Parents have been warned of the potential dangers of children watching TV while using other interactive devices.

University researchers said children were often "multi-screen viewing" -- watching TV while at the same time using smartphones, laptops or hand-held gaming devices.

A sedentary lifestyle -- linked to spending lots of time watching TV and playing computer games -- is thought to increase the risk of obesity and mental health problems, researchers at Bristol and Loughborough universities said.

It is now possible to watch TV 'on demand' via the internet, play computer games on laptops, hand-held devices or mobile phones, keep in contact with friends using text, Facebook, Skype and MSN, and to do all this concurrently.

Previous studies have not examined if children take part in multi-screen viewing or their reasons for doing so.

The researchers questioned 63 10 to 11-year-olds and found the children enjoyed looking at more than one screen at a time.

They use a second device to fill in breaks during their entertainment, often talking or texting their friends during adverts or while they were waiting for computer games to load.

The television was also used to provide background entertainment while they were doing something else -- especially if the programme chosen by their family was considered 'boring'.

One study respondents said: "I'm on my DSi and my laptop. On my DSi I'm on MSN and on my laptop I'm on Facebook and then the TV is on."

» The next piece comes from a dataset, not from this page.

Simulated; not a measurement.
{"formula": "Li2CeSnBr8", "space_group": "P-1", "property": "Bader charges", "method": {"name": "r²SCAN+rVV10, with Bader's analysis of the density", "program": "our DFT code", "known_error": "In our tests on over 100 crystals, our DFT code's and VASP's mean charges of an element differed by 0.01 e in the median, and by about 0.3 e at most, in perchlorates, where our DFT code's match a calculation with all the electrons."}, "notes": ["Sites are numbered by element in the order of the structure's list, and are given only where an element's atoms differ by 0.05 e or more.", "A Bader charge is not an oxidation state: in a salt it's usually smaller, and in an alloy it also counts how the atoms share the space.", "Our own script averages the atoms' charges, and gives any maximum of the density on a bond between two like atoms of a non-metal or metalloid to those atoms.", "The values leave out spin–orbit coupling.", "The remaining notes are on the crystal's structure and ground state.", "r²SCAN leaves the 4f electron of trivalent Ce at the Fermi level, which can make an insulator a metal. A partly filled 4f shell has several states in r²SCAN, and a calculation can end in one that is up to 0.1 eV per atom above the lowest."], "caution": "The crystal's structure or ground state is in some doubt; see the notes after the results.", "values": {"mean_charges_e": {"Li": 0.9, "Ce": 2.04, "Sn": 1.25, "Br": -0.64}, "charges_of_unlike_sites_e": {"Br1": -0.64, "Br2": -0.54, "Br3": -0.61, "Br4": -0.75}, "mean_basin_volumes_Å3": {"Li": 3.9, "Ce": 19.0, "Sn": 22.8, "Br": 40.2}}, "structure": {"cell": {"a": 6.739, "b": 6.841, "c": 8.681, "alpha": 72.39, "beta": 89.92, "gamma": 77.88}, "sites": [["Li", "2i", 0.4558, 0.347, 0.6738], ["Ce", "1a", 0, 0, 0], ["Sn", "1b", 0, 0, 0.5], ["Br", "2i", 0.0943, 0.2639, 0.6968], ["Br", "2i", 0.1192, 0.2337, 0.1825], ["Br", "2i", 0.3856, 0.7503, 0.0428], ["Br", "2i", 0.4084, 0.7399, 0.5701]], "relaxed_in": "r²SCAN+rVV10", "starting_structure": "a calculated one from the Alexandria database"}, "ground_state": {"method": "r²SCAN+rVV10", "program": "our DFT code", "energy_above_hull_meV_per_atom": 94, "magnetic_order": "none"}, "notes_on_the_results": {"notes": ["The remaining notes are on the crystal's structure and ground state.", "In r²SCAN+rVV10, a gap as narrow as this crystal's is often half the real one, or less.", "Its Ce comes out tetravalent, with no moment, which is doubtful in a compound without N, O, F or Cl: in our tests Ce was trivalent in all 30 such compounds that had a gap and a measured structure, though most of their formulas ask for that. So the real crystal, if it exists, may have moments on Ce, and then a narrower gap or none, whatever the method's usual error."]}, "run_times": {"this_property": ["Our DFT code, r²SCAN+rVV10 single point with Bader charges (12 atoms, 120 k-points): 33 s on 16 vCPUs (Intel Xeon)."]}}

Dr Russ Jago, from Bristol University's Centre for Exercise, Nutrition and Health Sciences, said: "There is a shortage of information about screen viewing among children, especially given the rapid advances technology and their widespread availability.


"For example, TV programmes are watched on computers, games consoles can be used to surf the internet, smartphones, tablet computers and hand-held games play music, video games provide internet access, and laptop computers can do all of the above."

Dr Jago added: "Health campaigns recommend reducing the amount of time children spend watching TV.

"However, the children in this study often had access to at least five different devices at any one time, and many of these devices were portable."

The research paper is published today in the International Journal of Behavioural Nutrition and Physical Activity.